Rolling Stone: star rating
Community: star rating
5 3.5 0
June 22, 2000

I know that I have done many things/To give you reason not to listen to me, sings Sinead O'Connor in "The Lamb's Book of Life," one of several new songs that ask forgiveness from her lovers, father and fans. Repentant and yet still gloriously provocative, Faith and Courage speaks with the jaw-clenched directness for which O'Connor is both famous and infamous. What it does most convincingly is give listeners reason to once again embrace the Irish firebrand.

It's designed like a mainstream R&B blockbuster, the kind that has a different producer-songwriter-player for nearly every track. Unexpected pairings draw out opposite aspects of the singer's complex musical personality. The result is an album of approachable pop that's both defiant and diverse and that flaunts rock's swagger, electronica's experimentalism, folk's introspection and hip-hop's social critique. O'Connor doesn't abandon the national identity she quietly asserted on her previous two releases; Faith and Courage layers playful Irish folk whistles and O'Connor's peerless cry into contemporary street sonics while navigating between inner spirituality and the conflicted outside world. The two domains meet on the show-stopping, string-laden anthem "No Man's Woman," where she declares she won't concede to male domination because she's already in love — with a "spirit." Sounds hokey on paper, but because O'Connor — the original Alanis — rocks so hard, the sentiment is nothing short of spine-tingling.
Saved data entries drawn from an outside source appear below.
Computed properties of TiTaAl6 (Cmmm)

The starting structure is that of TaAl3 (I4/mmm), with 1/2 of the Ta replaced by Ti in one ordered arrangement.

We optimised the atoms and lattice with plane-wave PBEsol in VASP, keeping the symmetry. For comparison we relaxed it with the machine-learned potential PET-MAD-S 1.6.

Computing times, on virtual CPUs of a shared server
Method | k-points | One run
PBEsol (VASP) | 8×8×7 | 90 s on 1 CPU
LAK (VASP) | 8×8×7 | 2.4 min on 2 CPUs
PET-MAD-S 1.6 | n/a | under 1 s on 1 CPU
One run is the wall time to compute the 8-atom cell from scratch, at fixed geometry with those k-points, plus any analysis of its bands, orbitals and charges, which differs between methods.

The density of states is a broadened average over interpolated bands, and can be 20% or more from the value at the Fermi level itself. The k-mesh alone can make changes of about 3% in the density of states, so its trend here is hardly resolved.

Formation energy (eV/atom): PBEsol gives −0.372, PET-MAD-S 1.6 gives −0.408
Volume per atom (Å³): PBEsol gives 15.59, PET-MAD-S 1.6 gives 15.60
Bulk modulus (GPa): PET-MAD-S 1.6 gives 112
Density of states at E_F (states/eV per atom): PBEsol gives 0.29

It has no band gap in PBEsol, and the states at the Fermi level are mainly Ti d and Ta d. The force field EAM disagrees on the volume per atom, giving 16.78 Å³.

At 0 K, PET-MAD-S 1.6 finds no imaginary vibration in a supercell of 64 atoms.

The crystal is orthorhombic (Cmmm). Its primitive cell in JSON:
{"lattice_angstrom": [[-5.0561, 0.0, 0.0], [2.1714, -4.5661, 0.0], [0.0, 0.0, 5.4032]], "species": ["Al", "Al", "Al", "Al", "Al", "Al", "Ti", "Ta"], "fractional": [[0.5, 0.5, 0.0], [0.0, 0.5, 0.249], [0.5, 0.0, 0.249], [0.0, 0.0, 0.5], [0.5, 0.0, 0.751], [0.0, 0.5, 0.751], [0.0, 0.0, 0.0], [0.5, 0.5, 0.5]]}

Another compact doozy, "Daddy I'm Fine," flips from looping reggae to double-time punk thrash while neatly encapsulating the singer's transformation from frustrated Dublin girl to world-class, ass-kickin' mom. Even serene ballads like "Emma's Song" suggest tension, ambivalence, mystery. It's a tribute to O'Connor's guiding presence that dub-funk masters Adrian Sherwood and Skip McDonald, Eurythmics' Dave Stewart, ex-Ednaswap rockers Scott Cutler and Anne Preven, Fugee Wyclef Jean, ex-Public Image Ltd. bassist Jah Wobble, Destiny's Child producer Kevin "She'kspere" Briggs and ambient guru Brian Eno can all contribute without overpowering the album's star. With its dauntless style juxtapositions and the singer's strongest songs in a decade, Faith and Courage restores this wayward soul to major rock-goddess status even as she strips down to her human essence. This is the Sinéad album you've been wanting for years.